Ties of affection, bonds of marriage, as well as long years of intimacy, link me moreover to the French people; and more keenly, perhaps, than even the master himself, did I realise what war between France and England might mean; thus we both had an anxious time during the Fashoda trouble. Fortunately for the general peace hostilities were averted, and M. Zola was thus able to remain in his secluded English home, and to continue the writing of his novel.
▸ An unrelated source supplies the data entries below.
Formula; Space group; expt.; Functional; Result
TlBi2; P6/mmm, #191; -; DFT (r2SCAN); "density 10.77 g/cc; decomposition energy ΔEd (compound minus competing phases) 35 meV per atom; cohesion energy 2.20 eV per atom; DOS at the Fermi level 0.47 per eV per atom"
TlLuS2; R-3m, #166; -; DFT (r2SCAN); "density 7.32 g/cc; decomposition energy ΔEd (compound minus competing phases) -37 meV per atom; cohesion energy 4.74 eV per atom"
Na4Mg4Bi3Sb; Pmc21; -; r²SCAN+rVV10; "density 4.78 g/cc; decomposition energy ΔEd (compound minus competing phases) 39 meV per atom; cohesion energy 2.36 eV per atom"
CsAu(IO3)4; C2; -; DFT (r2SCAN); "density 5.39 g/cc; decomposition energy ΔEd (compound minus competing phases) 5 meV per atom; cohesion energy 2.86 eV per atom"
Y2CO; R-3m, #166; -; DFT (r2SCAN); "density 5.57 g/cc; decomposition energy ΔEd (compound minus competing phases) 8 meV per atom; cohesion energy 6.62 eV per atom"
Ba2TiO4; Fmm2; Ba2TiO4 (P21/c): density = 5.3 g/cm³ (pycnometric); DFT (r2SCAN); "density 5.96 g/cc; decomposition energy ΔEd (compound minus competing phases) 15 meV per atom; cohesion energy 6.15 eV per atom"
RbNaSn2F6; R-3, #148; -; r²SCAN+rVV10; "density 4.00 g/cc; decomposition energy ΔEd (compound minus competing phases) 177 meV per atom; cohesion energy 3.96 eV per atom"
Li3Lu3Si2C; P-62m, #189; -; DFT (r2SCAN); "density 6.73 g/cc; decomposition energy ΔEd (compound minus competing phases) 105 meV per atom; cohesion energy 4.28 eV per atom; DOS at the Fermi level 0.09 per eV per atom"
ScPtCd; I4mm, #107; -; DFT (r2SCAN); "density 10.53 g/cc; decomposition energy ΔEd (compound minus competing phases) 34 meV per atom; cohesion energy 4.44 eV per atom; DOS at the Fermi level 0.29 per eV per atom"
tantalum monohydride; Cccm, #66; TaH (phase not stated): density = 15.1 g/cm³ (298 K); DFT (r2SCAN); "density 14.79 g/cc; decomposition energy ΔEd (compound minus competing phases) 7 meV per atom; cohesion energy 5.35 eV per atom; DOS at the Fermi level 0.21 per eV per atom"
SrCo2P2; I4/mmm, #139; -; DFT (LDA); "density 5.78 g/cc; DOS at the Fermi level 0.90 per eV per atom"
ScZrTc4; F-43m, #216; -; DFT (r2SCAN); "density 8.65 g/cc; decomposition energy ΔEd (compound minus competing phases) 32 meV per atom; cohesion energy 6.11 eV per atom; DOS at the Fermi level 1.10 per eV per atom"
Ba2MoO5; P4mm, #99; -; DFT (r2SCAN); "density 5.27 g/cc; decomposition energy ΔEd (compound minus competing phases) 90 meV per atom; cohesion energy 5.72 eV per atom"
bismuth(III) iodide; P6_322, #182; "BiI3 (R-3): cohesive energy = 1.62 eV per atom (heats of formation); BiI3 (hexagonal, R-3): density = 5.78 g/cm³ (298 K)"; r²SCAN+rVV10; "density 5.88 g/cc; cohesion energy 2.18 eV per atom"
TaBe2B2; I4/mmm; -; DFT (r2SCAN); "density 8.53 g/cc; decomposition energy ΔEd (compound minus competing phases) 51 meV per atom; cohesion energy 5.98 eV per atom; DOS at the Fermi level 0.28 per eV per atom"
YHSe; P-6m2, #187; -; r²SCAN+rVV10; "density 5.67 g/cc; decomposition energy ΔEd (compound minus competing phases) -109 meV per atom; cohesion energy 4.82 eV per atom"
GeIr2Se2S; Pc, #7; -; r²SCAN+rVV10; "density 10.49 g/cc; decomposition energy ΔEd (compound minus competing phases) -19 meV per atom; cohesion energy 5.13 eV per atom"
TiMo2; I4/mmm, #139; -; BEEF-vdW; "density 8.34 g/cc; DOS at the Fermi level 0.76 per eV per atom"
Cs2TiO2F2; Cm, #8; -; r²SCAN+rVV10; "density 5.07 g/cc; decomposition energy ΔEd (compound minus competing phases) 89 meV per atom; cohesion energy 5.03 eV per atom"
Rb2ZrAs2; I-42d, #122; -; r²SCAN+rVV10; "density 4.02 g/cc; decomposition energy ΔEd (compound minus competing phases) 90 meV per atom; cohesion energy 3.52 eV per atom"
K4B3N3; P321, #150; -; DFT (r2SCAN); "density 1.14 g/cc; decomposition energy ΔEd (compound minus competing phases) 46 meV per atom; cohesion energy 4.42 eV per atom; DOS at the Fermi level 0.27 per eV per atom"
trisodium niobate; C2, #5; Na3NbO4 (cubic): density = 3.83 g/cm³; DFT (r2SCAN); "density 3.91 g/cc; cohesion energy 5.00 eV per atom"
L10 CuAu; P4/mmm, #123; CuAu (tetra-auricupride, P4/mmm): density = 15.03 g/cm³; DFT (r2SCAN); "density 14.89 g/cc; decomposition energy ΔEd (compound minus competing phases) -8 meV per atom; cohesion energy 3.71 eV per atom; DOS at the Fermi level 0.28 per eV per atom"
Pd2SBr2; I4_1/amd, #141; -; r²SCAN+rVV10; "density 4.70 g/cc; decomposition energy ΔEd (compound minus competing phases) 62 meV per atom; cohesion energy 3.35 eV per atom"
orthorhombic calcium metagermanate perovskite; -; density = 5.17 g/cm³ (perovskite); DFT (r2SCAN); "density 5.15 g/cc; decomposition energy ΔEd (compound minus competing phases) 65 meV per atom; cohesion energy 5.37 eV per atom"
Pd2InAl; Fm-3m; -; DFT (r2SCAN); "density 9.27 g/cc; cohesion energy 4.22 eV per atom; DOS at the Fermi level 0.298 per eV per atom"
Lu2PdPt; Fm-3m, #225; -; DFT (r2SCAN); "density 13.67 g/cc; decomposition energy ΔEd (compound minus competing phases) 12 meV per atom; cohesion energy 5.77 eV per atom; DOS at the Fermi level 0.50 per eV per atom"
SbAsS3; C2, #5; SbAsS3 (getchellite, P21/c): density = 3.92 g/cm³ (measured specific gravity); r²SCAN+rVV10; "density 3.86 g/cc; cohesion energy 3.23 eV per atom"
In3PS2; P3m1; -; r²SCAN+rVV10; "density 4.65 g/cc; decomposition energy ΔEd (compound minus competing phases) 42 meV per atom; cohesion energy 3.49 eV per atom"
α-MgH2; P42/mnm; density = 1.44 g/cm³, cohesive energy = 658.3 kJ/mol (enthalpy of atomisation at 298 K); r²SCAN+rVV10; "density 1.46 g/cc; decomposition energy ΔEd (compound minus competing phases) -274 meV per atom; cohesion energy 2.44 eV per atom"
rucklidgeite (PbBi2Te4); -; density = 7.92 g/cm³ (trigonal); rev-vdW-DF2; "density 7.81 g/cc; decomposition energy ΔEd (compound minus competing phases) -9 meV per atom"
Sr3MgTiN4; Pnna, #52; -; DFT (r2SCAN); "density 4.27 g/cc; decomposition energy ΔEd (compound minus competing phases) -3 meV per atom; cohesion energy 4.63 eV per atom"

The weather was still very fine, and now and again he ventured upon a little excursion. The principal one was to Virginia Water, where he strolled round the lake, then drove through part of the Great Park, and thence on to Windsor Castle, where he saw all the sights, the State apartments, St. George’s Hall and Chapel, the Albert Memorial Chapel, and so forth. And, as he had brought his hand camera with him, he was able to take a few snapshots of what he saw. I was not present on that occasion; his companions were a French gentleman, a very intimate friend, and my daughter, but I was pleased to hear that he had, at all events, seen Windsor. As a rule, it was extremely difficult to induce him to emerge from his solitude. When he took a walk or a bicycle ride his destination was simply some sleepy Surrey village or deserted common.

He appreciated English scenery. Around Oatlands he had been much struck by the beauty of the trees, and was greatly astonished to find such lofty and perfect hedges of holly running at times for a mile almost without a break on either side of the roads. I suppose that some of the finest holly hedges in England are to be found in that district. Then, too, the rookeries surprised and interested him. There was one he could see from his window at the last half of his country residences, and many an idle half-hour was spent by him in watching the flight of the birds or their occasional parliaments.